Fiddlehead Focus


April 21, 2010 - April 8, 2016

'We have been separated far too long': Acadian roots thrive despite 18th century horrors

Published July 6, 2015

FORT KENT, Maine - For 64 year-old Learlin Bellard of Louisiana, the reality of what his Acadian ancestors suffered as a result of the Great Deportation of 1755 hit home during a visit to the University of Maine at Fort Kent Acadian Archives. The guitarist for the Cajun band La Recolte and fellow band members met with Acadian Archives Director Lise Pelletier while on a musical tour of the St. John Valley.

La Recolte, a family band whose members are all Acadian musicians from Louisiana, met with Pelletier on July 1 and shared stories of their common cultural experiences. The meeting between the musicians and the educator and activist for Acadian rights proved enlightening for all involved.

This is La Recolte's second visit to the Valley. They first traveled to the area last summer during the 2014 World Acadian Congress, for which Pelletier served as treasurer. However, this was the first meeting between the band and Pelletier.

Learlin, whose son Shane Bellard is the accordion player for La Recolte, said that speaking French in Louisiana was not only considered shameful during his childhood, but punishable by violence. As a result, he did not teach his son to speak French, for fear that he would suffer the same reprisals.

“My primary language was French. I didn't know English until I went to school,” Learlin said. “I was told I should be ashamed and embarrassed of speaking the French language.”

“This is the same thing we went through here,” Pelletier sympathetically replied. “It hurts your identity.”

“I'll tell you what hurts more is a slap on the back of the head when you continue to speak French,” Learlin spoke of his public school experience.

Shane ultimately learned to speak French through time spent with his grandparents, and developed an indestructible sense of his Acadian identity as well.

“What's particular about us, is that like you, our ancestors survived the Deportation,” Pelletier said. “I don't mince words, it is ethnic cleansing. History through British documents proves that the intent was to separate families and make it impossible for members of a community and families getting back together.”

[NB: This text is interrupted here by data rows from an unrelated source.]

# A fitted model's guesses for materials that may not exist (not simulated directly)

We ran ML-r2SCAN meta-GGA on Ti2Ni2Cu (P4/mbm, No. 127) and found that its enthalpy of formation is -0.33 eV per atom.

Learned estimates of DFT results for known or invented materials:

With ML-r2SCAN+rVV10 with HSE06 band edges, we obtain for a film of YPtSb(100) on BaCu4S3(010) a valence band offset (film relative to the substrate) of 1.03 eV.
Calculations on a film of CuBS2(110) on B(10-11) with ML-r2SCAN+rVV10 with HSE06 band edges yield a valence band offset (film relative to the substrate) of -1.11 eV.
Calculations on InAs/Ga0.0625In0.9375P, pseudomorphic on In0.9375Ga0.0625As(110) with ML-HSE06+SOC (remark: this method failed a lab check) yield a conduction band offset (second layer relative to the first layer) of 0.26 eV.
Calculations on Cs2HfSi2C16 (P6_422) with ML-r2SCAN, quasi-harmonic to first order yield a r2SCAN-calculated average linear thermal expansivity at T = 300 K of 6.8 10⁻⁶/K.
With ML-DFT-r2SCAN, we obtain for crystalline Zr3Ta on a HfSiO4 substrate (remark: a learned potential made the glass; this method failed a lab check) a gate electrode EWF of 3.95 eV.
With ML-DFT-r2SCAN, we obtain for the (010) face of ScNb3C4 (Cmmm) a γ_surf of 1.55 J m-2.
With ML-DFT-HSE06, we obtain for Ca2Zn3Si5P10 (P-1) an estimated band-gap energy of 1.52 eV.
Calculations on Zn vacancy in ZnO (P63mc) with ML-PBE0 (remark: further charges may be stable) yield a (1+/0) CTL above the VBM of 0.60 eV.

Crystal, Space group, System, Method, Formation enthalpy [eV]
Mn18AlGa3Co6Rh20, Cmmm, "neutral rhodium monovacancy, Rh-rich", ML-DFT (r2SCAN), 1.47
BaPdCd4, Pm-3m, "neutral Cd vacancy, Cd-rich", ML-DFT (r2SCAN), 0.80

A fitted model's guesses for known or invented materials (not calculations)

## Cu$_{3}$La$_{3}$Te$_{3}$SeS$_{2}$ (P$\bar{1}$, No. 2), evaluated at temperature T = 300 K
ML-DFT-r2SCAN results
median phonon lifetime (heat-carrying modes): 12 ps

## Mn$_{2}$Sc$_{2}$Y$_{2}$La$_{2}$Ba$_{6}$S$_{17}$ (R$\bar{3}$c, No. 167), evaluated at temperature T = 300 K
ML-r2SCAN+rVV10 results
median phonon lifetime (heat-carrying modes): 9 ps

AgLi3(NO3)4 [R32] by ML-r2SCAN meta-GGA → mean electron effective mass 3 electron masses
La2TeO6 [C2/c] by ML-r2SCAN meta-GGA → mean electron effective mass 0.8 electron masses
LuLiS2 [I41/amd] by ML-r2SCAN meta-GGA → mean electron effective mass 0.4 electron masses
C15H8Cl5LiO [P-1] by ML-r²SCAN+rVV10 → mean electron effective mass 5 electron masses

Estimates, from a fitted model

For each compound: ML-estimated elastic stiffness c_11 [gigapascals]; ML-estimated formation enthalpy [eV per atom]
Mo3Sb6.03Te0.97 (space group Im-3m) = 180, -0.15
Si0.77Ge0.23 (space group Fd-3m) = 150, -0.06
Ga7Ir = 140, -0.29
BaLiCl3 = 58, -2.63
In3Fe (space group Fm-3m) = 140, -0.02
SnW2S8 (space group P213) = 41, -0.42
NiBrF = 110, -1.42
Cr1.99Sc0.01O3 (space group R-3c) = 370, -2.36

Values estimated by a neural network for known or invented materials (not calculations):

TlCd3TiTa3O14 (R-3m) | ML-r2SCAN | hole mass (in the ab plane): 2.74 m_e
In8SiAs3Te4 (R-3m, No. 166) | ML-r2SCAN+rVV10 | colour CIELAB (L*): 79.5
La5RhPt2 (Pbam) | ML-r2SCAN | highest plasma frequency: 2.70 eV
Pt5WCa2B2 (P4/mbm, No. 127) | ML-r2SCAN | least unscreened plasma energy over polarisations: 2.87 eV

- monolayer α-In2Se3 (octahedral In down) on HfN(100): ML-r2SCAN+rVV10 with HSE06 band edges (remark: this method failed a lab check) Schottky barrier Φ$_n$ -0.43 eV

# Properties predicted by machine learning for real and hypothetical materials

We ran ML-r²SCAN shifted to the HSE06 gap on SrSm2ZnO5 in Pnma and found that its long-wavelength Δn is 0.022.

Output of a DFT surrogate for materials that may not exist (not first-principles results).

According to ML-r2SCAN, the (310) facet of Zr16N15 [Im-3m] has a surface formation energy of 2.0 J/m².
At the ML-r2SCAN level, Ba2InAg6BiS8 [P-1] (remark: without LO-TO splitting) shows a highest Γ-point phonon frequency of 322 cm^-1.
According to ML-r2SCAN, the (10-10) facet of LaYSc2GaCu2Pt [P31m] has a surface formation energy of 1.3 J/m².
At the ML-r2SCAN+rVV10 with HSE06 band edges level, TaNi3 (100) [Pmmn] on CdSnP2 (110) [I-42d] (remark: this method failed a lab check) shows an electron Schottky barrier of 0.2 eV.
According to ML-r2SCAN+rVV10, TaON (111) [P21/c] with a Ho2O3 (100) [Ia-3] overlayer, lattice match 3 (remark: this method failed a lab check) has an interface separation energy of 1.6 J/m².
According to ML-r2SCAN+rVV10 with HSE06 band edges, a Ru (0001) contact to ML MoSSe (Se side down) (remark: this method failed a lab check) has an electron Schottky barrier of 0.9 eV.
According to ML-r2SCAN+rVV10, Sr3OS2 [Pnma] has a ΔHf of -2.6 eV per atom.
According to ML-PBEsol + spin-orbit coupling, Mg3Ti6Nb3N2 [Cmc21] has a bulk resistivity at room temperature of 95 uOhm cm.
According to ML-r2SCAN with HSE06 band edges, F on O's site in TaON [C2/m] (remark: further charges may be stable) has a trap level Et − Ev (+/0) of 3.4 eV.
At the ML-r2SCAN+rVV10 level, CsRb2SbBr6 [P21/c] shows an electron effective mass of 1.6 m0.
At the ML-r2SCAN level, Ba3Hf on amorphous HfO2 (remark: a learned potential made the glass) shows an unrelaxed W_sep of 2.6 J/m².
At the ML-r2SCAN level, La2Mg3HgSn4 [P-4m2] shows an ωp of 4.0 eV.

VRh6Ir (I4/mmm) was studied in ML-r²SCAN, where its highest plasma frequency equals 5.94 eV.
Within ML-r²SCAN, Zr3TiIr4Pt4 (Imm2, #44) is found to have a highest plasma frequency of 4.29 eV.
Nb14C6NTe7Se7 (P63/mmc, #194) was studied in ML-r²SCAN+rVV10, where its highest plasma frequency equals 2.64 eV.
Al16V4Pd9Au3 (P2/m, #10) was studied in ML-r²SCAN, where its highest plasma frequency equals 3.64 eV.
TaRh2Au (Pmmn) was studied in ML-r²SCAN, where its highest plasma frequency equals 4.12 eV.
Si3Hg6Ir2Rh (I4/m, #87) was studied in ML-r²SCAN, where its highest plasma frequency equals 4.28 eV.
BaSc2Ir2 (P4/mbm, #127) was studied in ML-r²SCAN, where its highest plasma frequency equals 3.63 eV.
Within ML-r²SCAN, Ti12Al2Fe3Rh4W4 (C2/m, #12) is found to have a highest plasma frequency of 2.70 eV.
Within ML-r²SCAN, MgFe2Pd9 (P4/mmm, #123) is found to have a highest plasma frequency of 4.90 eV.
CeZnH4 (Cmc21, #36) was studied in ML-r²SCAN, where its highest plasma frequency equals 0.95 eV.
Within ML-r²SCAN, PdIr5Cd6 (Immm, #71) is found to have a highest plasma frequency of 5.58 eV.
Gd2AuO2 (I4/mmm, #139) was studied in ML-r²SCAN, where its highest plasma frequency equals 4.72 eV.
Within ML-r²SCAN, Ag9CoGa2 (P4/mmm, #123) is found to have a highest plasma frequency of 6.23 eV.
Within ML-r²SCAN, NbIn5Al (P-1, #2) is found to have a highest plasma frequency of 4.49 eV.
Within ML-r²SCAN, Cr2Pd (Pnma, #62) is found to have a highest plasma frequency of 2.84 eV.
Within ML-r²SCAN, YGaPdAu3 (R-3m) is found to have a highest plasma frequency of 5.75 eV.
PdCuSn2 (P-3m1, #164) was studied in ML-r²SCAN, where its highest plasma frequency equals 7.82 eV.
Within ML-r²SCAN, Ba2RhIr (R3m, #160) is found to have a highest plasma frequency of 2.94 eV.
Within ML-r²SCAN, Sc3Pd4Al7 (C2/m, #12) is found to have a highest plasma frequency of 4.65 eV.
Sc2Fe (C2/m, #12) was studied in ML-r²SCAN, where its highest plasma frequency equals 2.15 eV.
Pd6PtGa5 (Cmmm, #65) was studied in ML-r²SCAN, where its highest plasma frequency equals 6.07 eV.
U4BiSe3 (Pmmm) was studied in ML-r²SCAN+rVV10, where its highest plasma frequency equals 2.57 eV.
Within ML-r²SCAN, Ge2La2Ir3 (P2, #3) is found to have a highest plasma frequency of 2.35 eV.
Within ML-r²SCAN, InMgZr2O (P4/mmm) is found to have a highest plasma frequency of 4.04 eV.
Estimates, from a fitted model

The ML-estimated bulk modulus of Ca2Cr17 is 120 gigapascals.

Output of a DFT surrogate for known or invented materials.

[ML-DFT (r2SCAN)] Y8TiSe4S3 (space group R-3m): unscreened plasma energy of free electrons = 2.45 eV
[ML-DFT (r2SCAN)] Ca2Ga7Ge (space group P-4m2): unscreened plasma energy of free electrons = 5.34 eV
[ML-DFT (r2SCAN)] Y2Si3CuP4 (space group P-4m2): unscreened plasma energy of free electrons = 4.22 eV
[ML-DFT (r2SCAN)] Nb2Ru3In (space group P4/mmm): unscreened plasma energy of free electrons = 3.53 eV
[ML-DFT (r2SCAN)] MgFe2SnIr8 (space group R-3): unscreened plasma energy of free electrons = 2.64 eV
[ML-DFT (r2SCAN)] Mg6Ir2Cr (space group P-3m1): unscreened plasma energy of free electrons = 3.79 eV
[ML-DFT (r2SCAN)] Sr2LaAl2O7 (space group I4/mmm): unscreened plasma energy of free electrons = 1.49 eV
[ML-DFT (r2SCAN)] Hf2Cu3Ga4Si (space group P-4m2): unscreened plasma energy of free electrons = 4.01 eV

# Machine-learning estimates for possibly hypothetical materials

We ran ML-r2SCAN+rVV10 on Rh (110)/single-layer ZrNCl and found that its unrelaxed work of separation is 0.7 J/m².

We ran ML-r2SCAN+rVV10 on monolayer MoSi2N4 on WSi2(110) and found that its unrelaxed work of separation is 0.4 J/m².

When monolayer MoSSe (Se side down) on Hf(0001) is calculated with ML-r2SCAN+rVV10, the unrelaxed work of separation is 2.1 J/m².

When monolayer ZrS2 on Co(0001) is calculated with ML-r2SCAN+rVV10, the unrelaxed work of separation is 1.4 J/m².

We ran ML-r2SCAN+rVV10 on Os (10-10)/single-layer SnS<sub>2</sub> and found that its unrelaxed work of separation is 6.8 J/m².

When HfN (100)/single-layer WSi<sub>2</sub>N<sub>4</sub> is calculated with ML-r2SCAN+rVV10, the unrelaxed work of separation is 0.7 J/m².

When TaSe<sub>2</sub>/single-layer MoSe<sub>2</sub> is calculated with ML-r2SCAN+rVV10, the unrelaxed work of separation is 0.3 J/m².

We ran ML-r2SCAN+rVV10 on Sb (01-12)/single-layer SnS<sub>2</sub> and found that its unrelaxed work of separation is 0.3 J/m².

When Tl (10-10)/single-layer BiOBr is calculated with ML-r2SCAN+rVV10, the unrelaxed work of separation is 0.3 J/m².

When monolayer SnO on Zn(10-10) is calculated with ML-r2SCAN+rVV10, the unrelaxed work of separation is 0.4 J/m².

When monolayer h-BN on VSe2 is calculated with ML-r2SCAN+rVV10, the unrelaxed work of separation is 0.3 J/m².

When Tl (10-10)/single-layer MoSe<sub>2</sub> is calculated with ML-r2SCAN+rVV10, the unrelaxed work of separation is 0.4 J/m².

We ran ML-r2SCAN+rVV10 on monolayer GaS on MoSi2(110) and found that its unrelaxed work of separation is 0.6 J/m².

When AuAl<sub>2</sub> (111)/single-layer MoSi<sub>2</sub>N<sub>4</sub> is calculated with ML-r2SCAN+rVV10, the unrelaxed work of separation is 0.3 J/m².

When monolayer Bi2Te3 on Td-MoTe2 is calculated with ML-r2SCAN+rVV10, the unrelaxed work of separation is 0.3 J/m².

When NbSe<sub>2</sub>/single-layer WSi<sub>2</sub>N<sub>4</sub> is calculated with ML-r2SCAN+rVV10, the unrelaxed work of separation is 0.3 J/m².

Yb on top of InP(001) | ML-r2SCAN meta-GGA | interfacial energy per unit area (γ_int) -2.8 J m-2
TaSi2 on top of InAs(001) | ML-r2SCAN meta-GGA | interfacial energy per unit area (γ_int) 1.6 J m-2
ReSi on top of AlGaSb2(001) | ML-r2SCAN meta-GGA | interfacial energy per unit area (γ_int) 1.4 J m-2
GdSi on top of 3C-SiC(110) | ML-r2SCAN meta-GGA | interfacial energy per unit area (γ_int) 2.1 J m-2
WIr3 on GaP(001) | ML-r2SCAN meta-GGA | interfacial energy per unit area (γ_int) 1.3 J m-2
Zr2Ni on top of Ga2AsP(001) | ML-r2SCAN meta-GGA | interfacial energy per unit area (γ_int) -0.8 J m-2
MgGa2 on 3C-SiC(001) | ML-r2SCAN meta-GGA | interfacial energy per unit area (γ_int) 1.7 J m-2
Y on top of H-terminated diamond(001) | ML-r2SCAN meta-GGA | interfacial energy per unit area (γ_int) 1.0 J m-2
MgRh on top of ZnO(0001) | ML-r2SCAN meta-GGA | interfacial energy per unit area (γ_int) 0.0 J m-2
VPt2 on c-BN(110) | ML-r2SCAN meta-GGA | interfacial energy per unit area (γ_int) 3.8 J m-2
TaCo2Ga on top of InGaP2(110) | ML-r2SCAN meta-GGA | interfacial energy per unit area (γ_int) 1.4 J m-2
V2Ga5 on top of Si(001), with Ga segregation | ML-r2SCAN meta-GGA | interfacial energy per unit area (γ_int) 1.1 J m-2
PdSi on top of 3C-SiC(110) | ML-r2SCAN meta-GGA | interfacial energy per unit area (γ_int) 2.0 J m-2
CoIn2 on top of AlSb(110) | ML-r2SCAN meta-GGA | interfacial energy per unit area (γ_int) 0.6 J m-2
RhO2 on top of α-Ga2O3(0001) | ML-r2SCAN meta-GGA | interfacial energy per unit area (γ_int) 1.4 J m-2
NbCrN on top of Ga2AsP(110) | ML-r2SCAN meta-GGA | interfacial energy per unit area (γ_int) 0.6 J m-2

Pelletier displayed a map depicting the route of the Acadians during the Deportation, which also traced the journey the band members' ancestors were forced to take from Canada to Louisiana in the late 18th century. Shane said he has a copy of the exact map Pelletier shared with the group hanging in his own dining room, demonstrating that Acadian pride has defied generations of forced assimilation as well as geographical constraints.

Pelletier pointed out that one UMFK student from Haiti approached her with questions about why people of the St. John Valley have surnames similar to those of people in his country of birth. It turns out that during the Deportation some Acadians made their way to Haiti, and although many moved on to the southern part of the United States, some stayed behind in the island country and married.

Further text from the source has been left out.